OK, modulo parenthetical nit below.

I would prefer you split this into two patches, a minimal patch
to support running without `-k' and another for all the other
changes, but I'm not opposed to one patch for this change.
The first patch would change nothing, but add the variable,
and the second patch changes the default and includes the summary
changes.

> diff --git a/INSTALL b/INSTALL
> index bfa692d..bcb53b8 100644
> --- a/INSTALL
> +++ b/INSTALL
> @@ -154,7 +154,7 @@ will be used, and CFLAGS sets optimization options for the compiler.
>  
>       If you only specify `--host', `configure' will prepare for a
>       native compile but use what you specify instead of guessing what
> -     your system is.
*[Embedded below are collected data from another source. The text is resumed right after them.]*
Relaxed structures: P4/mmm NbRu(110) on Cmme Pb2OClF(010)

7 cells of NbRu(110) on 3 of Pb2OClF(010), with [1-12] along [10-1]; the film is strained by +0.8% and −4.4% in the plane and +3.1% along its normal. The learned potential PET-MAD placed the film on the substrate, for up to three pairs of terminations. DFT then relaxed up to 6 Å on each side of the interface, with the rest of the substrate held and the rest of the film rigid, and the same atoms of each slab alone.

The interface (18 Cl, 18 F, 42 Nb, 18 O, 36 Pb and 42 Ru atoms), relaxed in r2SCAN+rVV10:
174
Lattice="5.7265 5.7346 0 -11.4531 5.7346 0 0 0 44.8" pbc="T T F"
Cl -5.722 4.505 6.928
Cl 0.005 4.505 6.928
Cl -5.722 10.239 6.928
Pb 0 1.211 8.352
Pb -8.591 4.424 8.401
Pb -2.864 4.424 8.401
Pb 2.863 4.424 8.401
Pb -5.727 6.945 8.352
Pb 0 6.945 8.352
F -4.249 2.909 9.709
F -1.478 2.906 9.712
F 1.478 2.909 9.709
O -10.004 5.78 9.686
O -7.181 5.784 9.684
O -4.278 5.78 9.686
O -1.454 5.784 9.684
O 1.449 5.78 9.686
O 4.272 5.784 9.684
F -7.204 8.641 9.712
F -4.249 8.644 9.709
F -1.477 8.641 9.712
Pb -5.73 4.495 10.97
Pb -0.003 4.495 10.97
Pb -8.593 7.03 11.018
Pb -2.867 7.03 11.018
Pb 2.86 7.03 11.018
Pb -5.73 10.23 10.97
Cl 0 1.28 12.844
Cl -8.59 4.455 12.844
Cl -2.863 4.455 12.844
Cl 2.863 4.455 12.844
Cl -5.726 7.014 12.844
Cl 0 7.014 12.844
Pb -5.726 4.463 14.658
Pb 0 4.463 14.658
Pb -8.59 7.007 14.658
Pb -2.863 7.007 14.658
Pb 2.863 7.007 14.658
Pb -5.726 10.197 14.658
F -4.295 2.867 15.961
F -1.432 2.867 15.961
F 1.432 2.867 15.961
O -10.022 5.735 15.961
O -7.158 5.735 15.961
O -4.295 5.735 15.961
O -1.432 5.735 15.961
O 1.432 5.735 15.961
O 4.295 5.735 15.961
F -7.158 8.602 15.961
F -4.295 8.602 15.961
F -1.432 8.602 15.961
Pb 0 1.272 17.264
Pb -8.59 4.463 17.264
Pb -2.863 4.463 17.264
Pb 2.863 4.463 17.264
Pb -5.726 7.007 17.264
Pb 0 7.007 17.264
Cl -5.727 4.455 19.078
Cl 0 4.455 19.078
Cl -8.59 7.014 19.078
Cl -2.863 7.014 19.078
Cl 2.863 7.014 19.078
Cl -5.726 10.19 19.078
Pb 0.042 7.004 20.847
Pb 0.02 1.271 20.932
Pb -2.843 4.446 20.878
Pb 2.895 4.433 20.889
Pb -8.608 4.474 20.887
Pb -5.734 6.962 20.901
F -4.258 2.837 22.128
F 1.442 2.893 22.145
F -1.436 8.589 22.111
F -1.415 2.888 22.189
O -7.153 5.692 22.181
O -4.271 5.708 22.225
O -1.433 5.748 22.161
O 1.48 5.742 22.162
O 4.314 5.718 22.246
F -7.132 8.583 22.18
F -4.267 8.577 22.198
O -10.029 5.722 22.257
Pb -2.881 7.017 23.437
Pb -5.737 4.334 23.463
Pb 0.024 4.547 23.47
Pb 2.934 6.931 23.51
Pb -8.576 6.973 23.534
Pb -5.71 10.144 23.554
Cl -0.006 1.849 24.784
Cl 0.015 7.208 24.757
Cl -5.713 7.071 24.896
Nb -6.969 5.299 26.451
Nb 1.993 7.205 26.545
Nb 1.659 3.663 26.557
Nb -1.844 7.796 26.556
Nb -2.781 4.589 26.708
Nb -10.954 6.048 26.66
Nb -6.444 8.778 26.693
Ru -1.29 2.507 26.816
Ru 3.721 5.255 26.791
Ru -4.274 6.68 26.808
Ru -3.585 9.816 26.815
Ru -0.402 5.521 26.908
Ru -5.219 3.556 26.975
Ru -8.607 7.151 26.972
Nb -1.559 0.975 28.942
Ru 0.866 1.767 28.94
Ru -3.136 3.098 28.934
Nb 3.064 3.458 28.895
Nb -0.441 4.027 28.884
Nb -5.118 5.124 28.885
Ru 1.798 5.697 28.888
Ru -2.402 6.079 28.916
Ru -6.475 7.318 28.946
Nb 0.076 7.417 28.917
Nb -4.063 8.203 28.873
Ru -1.655 9.178 28.933
Ru -5.685 10.297 28.911
Nb -8.686 5.583 28.964
Ru -5.186 3.558 31.13
Nb 1.449 3.735 31.119
Nb -2.795 4.586 31.071
Nb -6.983 5.393 31.14
Ru -0.384 5.582 31.146
Nb -6.262 8.729 31.125
Ru -3.699 9.634 31.143
Ru -1.149 2.509 31.178
Ru 3.824 5.25 31.162
Nb -10.848 6.142 31.165
Ru -4.43 6.67 31.157
Nb 1.943 7.116 31.177
Ru -8.534 7.397 31.16
Nb -1.819 7.757 31.174
Nb -1.573 0.886 33.359
Ru 0.88 2.114 33.363
Ru -3.21 2.933 33.363
Nb 3.336 3.344 33.359
Ru -7.3 3.753 33.363
Nb -0.754 4.163 33.359
Nb -4.845 4.983 33.359
Ru 1.699 5.391 33.363
Nb -8.935 5.802 33.359
Ru -2.392 6.21 33.363
Ru -6.482 7.029 33.363
Nb 0.064 7.44 33.359
Nb -4.027 8.259 33.359
Ru -5.664 10.306 33.363
Nb 0.47 0.479 35.617
Ru -1.162 2.524 35.572
Ru -5.253 3.343 35.572
Nb 1.288 3.756 35.617
Nb -2.802 4.575 35.617
Ru 3.746 4.982 35.572
Nb -6.893 5.395 35.617
Ru -0.344 5.801 35.572
Ru -4.434 6.62 35.572
Nb 2.106 7.033 35.617
Ru -8.525 7.439 35.572
Nb -1.984 7.852 35.617
Nb -6.075 8.671 35.617
Ru -3.616 9.897 35.572
Ru 0.885 2.114 37.659
Ru -3.205 2.933 37.659
Ru -7.295 3.753 37.659
Ru 1.704 5.391 37.659
Ru -2.387 6.21 37.659
Ru -6.477 7.03 37.659
Ru -5.659 10.306 37.659
Nb -1.575 0.885 37.874
Nb 3.334 3.343 37.874
Nb -0.757 4.162 37.874
Nb -4.847 4.981 37.874
Nb -8.937 5.801 37.874
Nb 0.062 7.439 37.874
Nb -4.029 8.258 37.874

The strained slab of P4/mmm NbRu(110) alone (42 Nb and 42 Ru atoms), relaxed in r2SCAN+rVV10:
84
Lattice="5.7265 5.7346 0 -11.4531 5.7346 0 0 0 25.6" pbc="T T F"
Nb 2.181 7.024 7.101
Nb -1.92 7.76 7.138
Nb -6.688 5.324 7.169
Nb -10.838 6.157 7.182
Nb -6.2 8.67 7.237
Nb 1.638 3.699 7.27
Nb -2.827 4.553 7.317
Ru -1.073 2.56 7.515
Ru -5.225 3.165 7.481
Ru 3.91 5.152 7.483
Ru -0.274 5.665 7.516
Ru -4.333 6.718 7.493
Ru -8.434 7.166 7.508
Ru -3.556 9.829 7.501
Nb -1.458 1.012 9.468
Ru 0.981 1.796 9.527
Ru -3.138 3.031 9.528
Nb 3.195 3.403 9.547
Nb -0.438 4.091 9.541
Nb -5.046 5.021 9.511
Ru 1.927 5.659 9.521
Ru -2.362 6.084 9.54
Ru -6.395 7.282 9.548
Nb 0.132 7.321 9.455
Nb -4.02 8.242 9.487
Ru -1.588 9.117 9.532
Ru -5.591 10.339 9.534
Nb -8.598 5.626 9.553
Ru -5.287 3.106 11.727
Nb 1.527 3.699 11.734
Nb -2.969 4.585 11.679
Ru 3.871 5.212 11.734
Nb -6.659 5.295 11.744
Nb -10.909 6.187 11.736
Nb -6.275 8.722 11.722
Ru -1.109 2.584 11.764
Ru -0.35 5.67 11.769
Ru -4.373 6.837 11.769
Nb 2.136 7.032 11.771
Ru -8.519 7.182 11.772
Nb -1.951 7.761 11.763
Ru -3.6 9.833 11.772
Nb -1.558 0.869 13.964
Ru 0.896 2.096 13.967
Ru -3.195 2.916 13.967
Ru -7.285 3.735 13.967
Nb -0.739 4.146 13.964
Nb -4.83 4.965 13.964
Ru 1.714 5.373 13.967
Nb -8.92 5.784 13.964
Ru -2.377 6.192 13.967
Ru -6.467 7.012 13.967
Nb 0.079 7.422 13.964
Nb -4.012 8.242 13.964
Nb -8.102 9.061 13.964
Ru -5.649 10.289 13.967
Ru -1.147 2.506 16.176
Ru -5.237 3.325 16.176
Nb 1.303 3.738 16.222
Nb -2.787 4.557 16.222
Ru 3.761 4.964 16.176
Nb -6.878 5.377 16.222
Ru -0.329 5.783 16.176
Nb -10.968 6.196 16.222
Ru -4.419 6.602 16.176
Nb 2.121 7.015 16.222
Ru -8.51 7.421 16.176
Nb -1.969 7.834 16.222
Nb -6.06 8.654 16.222
Ru -3.601 9.879 16.176
Ru 0.901 2.096 18.263
Ru -3.19 2.916 18.263
Ru -7.28 3.735 18.263
Ru 1.719 5.373 18.263
Ru -2.372 6.192 18.263
Ru -6.462 7.012 18.263
Ru -5.644 10.289 18.263
Nb -1.56 0.867 18.478
Nb -0.741 4.144 18.478
Nb -4.832 4.963 18.478
Nb -8.922 5.783 18.478
Nb 0.077 7.421 18.478
Nb -4.014 8.24 18.478
Nb -8.104 9.059 18.478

This is most useful to change the CPU submodel.
> +     your system is.  This is most useful to change the CPU submodel.

OK. Split into another patch?

>       For example, if `configure' guesses your machine as
>       `i686-pc-linux-gnu' but you want to compile a library for 586es,
>       give `--host=i586-pc-linux-gnu' or just `--host=i586-linux' and add
> @@ -192,11 +192,16 @@ an appropriate numeric parameter to `make'.  You need a recent GNU
>  
>     To build and run test programs which exercise some of the library
>  facilities, type `make check'.  If it does not complete successfully,
> -do not use the built library, and report a bug after verifying that the
> -problem is not already known.  *Note Reporting Bugs::, for instructions
> -on reporting bugs.  Note that some of the tests assume they are not
> -being run by `root'.  We recommend you compile and test the GNU C
> -Library as an unprivileged user.
> +or if it reports any unexpected failures or errors in its final summary
> +of results, do not use the built library, and report a bug after
> +verifying that the problem is not already known.  (You can specify
> +`stop-on-test-failure=y' when running `make check' to make the test run
> +stop and exit with an error status immediately when a failure occurs,
> +rather than completing the test run and reporting all problems found.)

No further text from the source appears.